*** Exercise text ***

Purple flag at Marine Corps Base Camp Lejeune, NC, in commemoration of Domestic Violence Awareness Month, Source https://www.marines.mil (PD as work product of federal govt.)

Women are often reluctant to make abuse public, as if their lives did not matter.  Speaking out about domestic violence, and seeking help for it, are said to bring shame on the family and the church.

The truth is that abuse starts an avalanche of harm that can extend for generations.  Whatever consequences flow from domestic violence, they result from the abuser’s actions – not the attempts by his victim to defend herself and her children, or escape the abuse.

The Catholic Church sex scandal illustrates how bad the organized church is at dealing with victims.  Focus Ministries http://www.focusministries1.org is just one Christian organization helping the victims of domestic violence, while training churches how better to respond to abuse [1][2].

Though priests and ministers have endorsed them at times, the Scriptural passages keeping women in abusive relationships are taken out of context.  Satan uses these snippets – these lies – to undermine women’s faith, and destroy their lives.

But in Christ we are set free.

Stand fast therefore in the liberty by which Christ has made us free, and do not be entangled again with a yoke of bondage” (Gal. 5: 1).


[1]  Today’s Christian Woman, “The Silent Epidemic” by Corrie Cutrer, September 2004, http://www.todayschristianwoman.com/articles/2004/september/silent-epidemic.html.

[2]  1 Cor. 6: 1-11 and Matt. 18: 17 address conflict between Christians, and the use of secular courts.  However, church intervention was never intended to shield sinful behavior, or place lives in danger.

*** End of Exercise text ***

**Aim of the exercise**.
According to the domestic violence text, which Christian organization helps victims of domestic violence while training churches how better to respond to abuse?

*** Recorded information ***

Computed values

PBEsol gives a nickel-for-cobalt substitution in CoCuAl (space group No. 216) (1 of 8 replaced) a lattice constant a of 5.470 Å, a mean distance from the doped site to its 4 nearest neighbours of 2.375 Å and a change in volume per atom of 0.294 %.
rev-vdW-DF2 predicts that an iodine-for-tellurium substitution (next to 3 W) in ordered W0.5Mo0.5Te2 (space group No. 187) (1 of 16 replaced) has a lattice constant a of 3.531 Å, a lattice constant c of 14.06 Å, a mean distance from the doped site to its 3 nearest neighbours of 2.779 Å and a change in volume per atom of -0.437 %.
RPBE predicts that the (11-20) surface of YTaC2 (space group R-3m) (4.9 Å film) has a density of states within about 0.2 eV of the Fermi level of 0.499 states/eV per atom.
LDA predicts that a 2D slab of MoSeTe (space group No. 164) (1L) has a mean electron mass of 0.63 electron masses.
PBE predicts that MnFeNi2 (space group No. 123) has a longitudinal speed of sound in a polycrystal of 5.566 km/s, a transverse speed of sound in a polycrystal of 2.972 km/s and an elastic Debye temperature of 433.6 K.
LAK predicts that a neutral strontium vacancy (next to 12 Sr) in ordered Ba0.2Sr0.8 (space group No. 166) (35 atoms/cell) has a density of states within about 0.4 eV of the Fermi level of 1.227 states/eV per atom.
PBE gives the (11-20) surface of Al4BiAs2Sb (space group R3m) (10.7 Å film) a surface energy of 0.5 J/m².
PBE gives a neutral N vacancy in Si2N2O (space group Cmc21) (30-atom cell, from the pure elements) (remark: doubtful: it includes the strain energy of another functional's geometry) a defect formation energy of 5.3 eV.
PBE predicts that Ga3Al3P2As4 (space group Cm) has a bulk modulus of 69 GPa.
LDA predicts that a RuIr(11-20) slab (space group No. 187) (thickness t = 8.1 Å) has a density of states within about 0.2 eV of the Fermi level of 1.530 states/eV per atom.
optB88-vdW gives a Pd6GeSi2(10-10) slab (space group No. 189) (thickness t = 17.0 Å) a work function of 4.7 eV.
PBEsol gives an InBeN(001) slab (space group No. 64) (thickness t = 5.0 Å) a mean distance to the nearest neighbour of 1.768 Å, a distance between the film's outermost nuclei of 4.243 Å and a shortest distance between two atoms of 1.539 Å.
When AlSb (F-43m) is measured, the volume is 28.86 Å³/atom (diffraction). PBE+D3(BJ)-ATM predicts that AlSb (space group No. 119) has a volume of 29 Å³ per atom.
SevenNet-l3i5 (machine-learned potential) gives CoNiSi (space group No. 62) an energy of formation of -0.5 eV per atom.
GFN1-xTB (tight binding) predicts that a silicon-for-boron substitution (4-fold site) in B3PN2 (space group No. 36) (with 5.56% silicon) has a computed widest gap near the Fermi level of 1.948 eV and a computed gap between filled and empty levels of 0.000 eV.
PBE+D3 predicts that an antimony-for-germanium substitution (6-fold site) in Ge2SiN4 (space group No. 74) (1 of 8 replaced) (remark: doubtful: it includes the strain energy of another functional's geometry) has a substitution energy of 3.8 eV.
MACE-MPA-0 (machine-learned potential) gives Al3 Fe1 Pt4 [P3m1, No. 156] a K0 of 168 GPa.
First-principles data

When the Σ35 (513)[11-2] symmetric tilt grain boundary in fcc Au is calculated with DFT (r2SCAN), the minimum Au–Au separation is 2.72 Å.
LDA gives MoSi2-type AlAu2 (+1% biaxial strain in the (001) plane) a cell volume per atom of 16 Å³/atom.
First-principles data

[r2SCAN+D3(BJ)-ATM+SOC] hexagonal Si1 Ta1 Zr1 (P-62m, #189), keeping the ZrMoSi lattice: computed band gap Eg = 0.00 eV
When MgTi2B6 (P6/mmm) is calculated with PBEsol, the heat of formation is -0.75 eV/atom.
Computed values

orthorhombic UAs2 (Pnma) by DFT (PBEsol) → volume 20.6 Å³ per atom [experiment: UAs2 (P4/nmm): volume 21.15 Å³/atom (diffraction)]
tetragonal FeGe2 (P42/mnm) by optPBE-vdW → volume 17.1 Å³ per atom
IrCo3Te8 (C2/m) by rVV10 → volume 24.4 Å³ per atom
tetragonal Nb2Pt (P4/nmm) by DFT (PBEsol) → volume 16.8 Å³ per atom
Sc4CPb2 (I4/mmm) by DFT (r2SCAN) → volume 21.6 Å³ per atom
orthorhombic V5InBC (Imm2) by vdW-DF2 → volume 13.3 Å³ per atom
orthorhombic Ba4Y4SbAs3 (Amm2) by MACE-MPA-0 (machine-learned potential) → volume 33.2 Å³ per atom
cubic MoCo2Al (Fm-3m) by DFT (PBEsol) → volume 12.3 Å³ per atom
hexagonal LiO (P63/mmc) by DFT (PBEsol) → volume 8.0 Å³ per atom [experiment: volume 8.37 Å³/atom (diffraction)]
tetragonal Li2MgTiO4 (I-4m2) by r2SCAN+D3(BJ)-ATM → volume 8.8 Å³ per atom
orthorhombic GaAl5P3Sb3 (Pmm2) by DFT (r2SCAN) → volume 24.5 Å³ per atom
Cu4ICl3 (P-43m) by GFN1-xTB (tight binding) → volume 22.9 Å³ per atom
Zr12Ag2ZnGa (Fm-3) by DFT (PBEsol) → volume 20.2 Å³ per atom
hexagonal IrCo3 (P-6m2) by DFT (PBEsol) → volume 11.6 Å³ per atom
monoclinic Si5GeC2Sn2 (Cm) by DFT (PBEsol) → volume 18.3 Å³ per atom
rhombohedral LiFeHfTiO6 (R3) by hybrid DFT (HSE06) → volume 10.7 Å³ per atom
orthorhombic Zr2ZnIn (Pmmm) by WC → volume 19.7 Å³ per atom
monoclinic HgMg2SeSTe (Cm) by PET-OMat-S (machine-learned potential) → volume 28.8 Å³ per atom
trigonal Ra4Mg4SbP3H4 (P3m1) by DFT (r2SCAN) → volume 24.0 Å³ per atom
cubic CuSn2 (Fm-3m) by DFT (PBEsol) → volume 21.7 Å³ per atom
tetragonal HfTiMoCu (P4mm) by DFT (r2SCAN) → volume 16.3 Å³ per atom
trigonal Fe2Rh3Cu (P-3m1) by MACE-MPA-0 (machine-learned potential) → volume 13.5 Å³ per atom
US2Cl2 (R-3m) by MACE-MPA-0+D3(BJ) (machine-learned potential) → volume 28.7 Å³ per atom
RhCo2Al3 (P4/mmm) by DFT (PBEsol) → volume 11.9 Å³ per atom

Simulation summary

## SrMgLi2Ga2 [P-3m1, no. 164]
LDA results
remark: doubtful: it includes the strain energy of another functional's geometry
energy of formation: -0.27 eV/atom

## SrCu2SiS4 [I-42m, no. 121]
GGA-PBEsol results
remark: doubtful
mean electron mass: 0.49 m_e

## ScHfAu4 [C2/m, no. 12]
r2SCAN-L results
remark: doubtful: it includes the strain energy of another functional's geometry
energy of formation: -0.68 eV/atom

## CaCu4SbAs [Cmmm], at 6 GPa
PBEsol+SOC results
calculated band gap: 0.00 eV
With LAK on r2SCAN geometries, we obtain for a Zn atom (bonded to 4 O; 2.47 Å from the defect) at an O vacancy holding two H (charge +2; as one H on metal and a hydroxyl; the missing O was bonded to 2 In and 1 Ga; nearest metals Ga at 1.7 Å, In at 2.0 Å, In at 2.3 Å, In at 3.6 Å and Zn at 4.6 Å) in a-InGaZnO4 at a low density of 4.75 g/cm³ (remark: such values missed their lab check; a learned potential made the glass) an electric quadrupole interaction constant C_Q(⁶⁷Zn) of 30.0 MHz.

*** End of Recorded information ***

**Reply**.
Focus Ministries